Wells Fargo CEO Testifies on Company Reforms Before Skeptical Congress
MAR 13, 2019 - 7:05 am
In opening remarks on Tuesday, Wells Fargo CEO and President Tim Sloan testified before the U.S. House Committee on Financial Services on the ways Wells Fargo is attempting to reform through the ongoing transformation of its operations, leadership and culture. Sloan also updated the committee on the company’s efforts to compensate customers for past issues.
“Above all, Wells Fargo is committed to making things right for our customers and earning back the public’s trust,” Sloan said in his testimony. “Wells Fargo is a better bank than it was three years ago, and we are working every day to become better still. This is an ongoing commitment by all 260,000 team members — starting with me — to put our customers’ needs first; to act with honesty, integrity and accountability; and to strive to be the best bank in America.”

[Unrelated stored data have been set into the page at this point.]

Ta6IrSb (Pm-3) was studied in r²SCAN, where its NN Ta–Ta separation equals 2.56 angstrom, its dNN(Ta–Ir) equals 2.90 angstrom and its dNN(Ta–Sb) equals 2.92 angstrom.

Au2 Ba2 Mg1 (Ibam, no. 72) was studied in r²SCAN, where its dNN(Mg–Au) equals 2.79 angstrom and its dNN(Ba–Au) equals 3.23 angstrom.

Within r²SCAN+rVV10, Br8 Ge2 K1 Sb1 (P1̄, no. 2) is found to have a dNN(Ge–Br) of 2.47 angstrom, a dNN(Sb–Br) of 2.79 angstrom and a dNN(K–Br) of 3.16 angstrom.

YCr2Si2C (P4/mmm) was studied in r²SCAN, where its dNN(Cr–C) equals 1.97 angstrom, its NN Si–Si separation equals 2.38 angstrom and its dNN(Y–C) equals 2.67 angstrom.

Within r²SCAN+rVV10, C₁₆H₁₆ClNO₂S (P1̄, no. 2) is found to have a dNN(H–N) of 1.01 angstrom, a dNN(C–H) of 1.08 angstrom, a NN C–C separation of 1.35 angstrom, a dNN(C–N) of 1.36 angstrom, a dNN(O–S) of 1.45 angstrom and a dNN(C–Cl) of 1.74 angstrom.

Rh5 Si4 Sr2 (Fmmm, no. 69) was studied in r²SCAN, where its dNN(Rh–Si) equals 2.36 angstrom and its dNN(Sr–Si) equals 3.30 angstrom.

Within r²SCAN, Ba3 Ca1 O9 Re2 (P3̄m1, no. 164) is found to have a dNN(Re–O) of 1.91 angstrom, a dNN(Ca–O) of 2.26 angstrom and a dNN(Ba–O) of 2.87 angstrom.

Li1 O4 Se1 Tl1 (P6₃, no. 173) was studied in r²SCAN, where its dNN(Se–O) equals 1.64 angstrom, its dNN(Li–O) equals 1.93 angstrom and its dNN(Tl–O) equals 2.84 angstrom.

Within r²SCAN, Rh3PtSn4 (Pm) is found to have a dNN(Rh–Sn) of 2.62 angstrom and a dNN(Pt–Sn) of 2.70 angstrom.

Fe2Ni8Ir (C2/m) was studied in r²SCAN, where its dNN(Fe–Ni) equals 2.44 angstrom, its NN Ni–Ni separation equals 2.47 angstrom and its dNN(Ni–Ir) equals 2.53 angstrom.

Within r²SCAN, Ca4 H2 O11 Si3 (Ama2, no. 40) is found to have a dNN(H–O) of 0.96 angstrom, a dNN(Si–O) of 1.59 angstrom and a dNN(Ca–O) of 2.25 angstrom.

Cs2TiCl2F4 (C2/m) was studied in r²SCAN+rVV10, where its dNN(Ti–F) equals 1.86 angstrom, its dNN(Ti–Cl) equals 2.38 angstrom and its dNN(Cs–F) equals 3.17 angstrom.

Cl4 F1 Ga1 K2 (P4/mmm, no. 123) was studied in r²SCAN+rVV10, where its dNN(Ga–F) equals 1.98 angstrom, its dNN(Ga–Cl) equals 2.34 angstrom and its dNN(K–Cl) equals 3.19 angstrom.

Within r²SCAN, Ga2 La3 Ni7 (R3̄m, no. 166) is found to have a dNN(Ni–Ga) of 2.42 angstrom, a NN Ni–Ni separation of 2.51 angstrom, a dNN(La–Ga) of 3.03 angstrom and a dNN(La–Ni) of 3.03 angstrom.

Au3 Cu1 Pd12 (P4/mmm, no. 123) was studied in r²SCAN, where its dNN(Pd–Cu) equals 2.69 angstrom, its NN Pd–Pd separation equals 2.69 angstrom and its dNN(Pd–Au) equals 2.78 angstrom.

N4 O2 Sr3 Ta2 (I4/mmm, no. 139) was studied in r²SCAN, where its dNN(Ta–O) equals 1.91 angstrom, its dNN(Ta–N) equals 2.05 angstrom, its dNN(Sr–O) equals 2.51 angstrom and its dNN(Sr–N) equals 2.71 angstrom.

Within r²SCAN, ordered LaIn₁.₅Ga₀.₅ (Pmm2, no. 25) is found to have a dNN(In–Ga) of 2.61 angstrom, a NN In–In separation of 2.73 angstrom, a dNN(La–In) of 3.41 angstrom and a dNN(La–Ga) of 3.44 angstrom.

Within r²SCAN, Ba1 Ga3 Mn1 (Pm3̄m, no. 221) is found to have a dNN(Mn–Ga) of 2.41 angstrom and a dNN(Ba–Ga) of 3.41 angstrom.

Within r²SCAN, Cu1 Pt4 Sn3 Sr2 (P4̄m2, no. 115) is found to have a dNN(Pt–Sn) of 2.63 angstrom, a dNN(Pt–Cu) of 2.64 angstrom and a dNN(Sr–Pt) of 3.45 angstrom.

Within r²SCAN, Ag2Zn2Ga (P4/mbm) is found to have a dNN(Ag–Zn) of 2.62 angstrom and a NN Ga–Ga separation of 2.78 angstrom.

Within r²SCAN+rVV10, La4 Sr1 Te6 (Cmcm, no. 63) is found to have a dNN(La–Te) of 3.14 angstrom and a dNN(Sr–Te) of 3.28 angstrom.

hafnium indium carbide (Hf₂InC) (R3̄m, no. 166) was studied in r²SCAN, where its dNN(Hf–C) equals 2.27 angstrom and its dNN(Hf–In) equals 3.13 angstrom.

Al1 Co2 Ir2 Zn1 Zr2 (P4̄m2, no. 115) was studied in r²SCAN, where its dNN(Ir–Al) equals 2.67 angstrom, its dNN(Zr–Ir) equals 2.67 angstrom, its dNN(Zr–Co) equals 2.69 angstrom and its dNN(Co–Zn) equals 2.70 angstrom.

Ag1 Mg2 Sc1 (Cmcm, no. 63) was studied in r²SCAN, where its dNN(Mg–Ag) equals 2.79 angstrom and its dNN(Sc–Ag) equals 2.88 angstrom.

Within r²SCAN, As3 Ge1 S2 Sc6 (C2/m, no. 12) is found to have a dNN(Sc–S) of 2.67 angstrom, a dNN(Sc–As) of 2.68 angstrom and a dNN(Sc–Ge) of 2.68 angstrom.

Within r²SCAN, Ge2 Nb1 Ni9 (P4/mmm, no. 123) is found to have a dNN(Ni–Ge) of 2.48 angstrom, a NN Ni–Ni separation of 2.50 angstrom and a dNN(Nb–Ni) of 2.53 angstrom.

Within r²SCAN, H4 Np2 S1 (R3̄m, no. 166) is found to have a dNN(Np–H) of 2.23 angstrom and a dNN(H–S) of 2.89 angstrom.

Within r²SCAN, Ce4ON3 (Cmmm) is found to have a dNN(Ce–N) of 2.52 angstrom and a dNN(Ce–O) of 2.55 angstrom.

Y2ScCu (Imm2) was studied in r²SCAN, where its dNN(Sc–Cu) equals 2.69 angstrom and its dNN(Y–Cu) equals 2.97 angstrom.

Fr3CoF7 (Pbam) was studied in r²SCAN+U, where its dNN(Co–F) equals 1.79 angstrom and its dNN(Fr–F) equals 3.07 angstrom.

Within r²SCAN, Ba5 Ga2 Mg1 (I4/mcm, no. 140) is found to have a NN Ga–Ga separation of 2.54 angstrom, a dNN(Ba–Ga) of 3.53 angstrom and a dNN(Ba–Mg) of 3.87 angstrom.

Al3 Eu2 Ni2 (C2/m, no. 12) was studied in r²SCAN, where its dNN(Ni–Al) equals 2.46 angstrom and its dNN(Eu–Ni) equals 2.87 angstrom.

Calculated properties

non-crystalline In₀.₇₈Al₀.₁₃Mg₀.₀₉Ox; r2SCAN+rVV10 (remark: a learned potential made the glass; this method failed its lab check; its conductivities tend to be low); Allen-Feldman thermal conductivity at 600 K: 0.858 W/m·K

Sloan outlined how Wells Fargo is making things right with customers who were harmed, how the company continues to strengthen risk management and controls, and how Wells Fargo’s culture has improved since he became CEO in 2016.
He told the committee that Wells Fargo is compensating retail bank customers who were impacted by past retail sales practices issues. To date, the company has reviewed 165 million accounts going back 15 years, contacted more than 40 million customers — both individuals and small businesses — via 246 million communications and provided tens of millions of dollars in compensation to customers.
Sloan also said Wells Fargo has centralized companywide control functions such as risk, finance, human resources, compliance and technology for better oversight. Within risk, the company has three “lines of defense” — front-line risk, independent risk management, and audit — to ensure multiple layers of review and to improve internal oversight. It has also hired more than 3,000 new risk team members from outside the company since 2016 with plans to hire more.
Despite this positive report, House members of both parties responded with skepticism to the purported changes.
According to the Financial Times, committee members pressed back on Sloan, raising questions such as why regulators had yet to release the bank from its consent orders and why the bank has not followed peers and stopped extending credit to gunmakers.
The Times also quotes Maxine Waters, the new chair of the House committee on financial services, who questioned outright if the bank was simply “too big to manage.”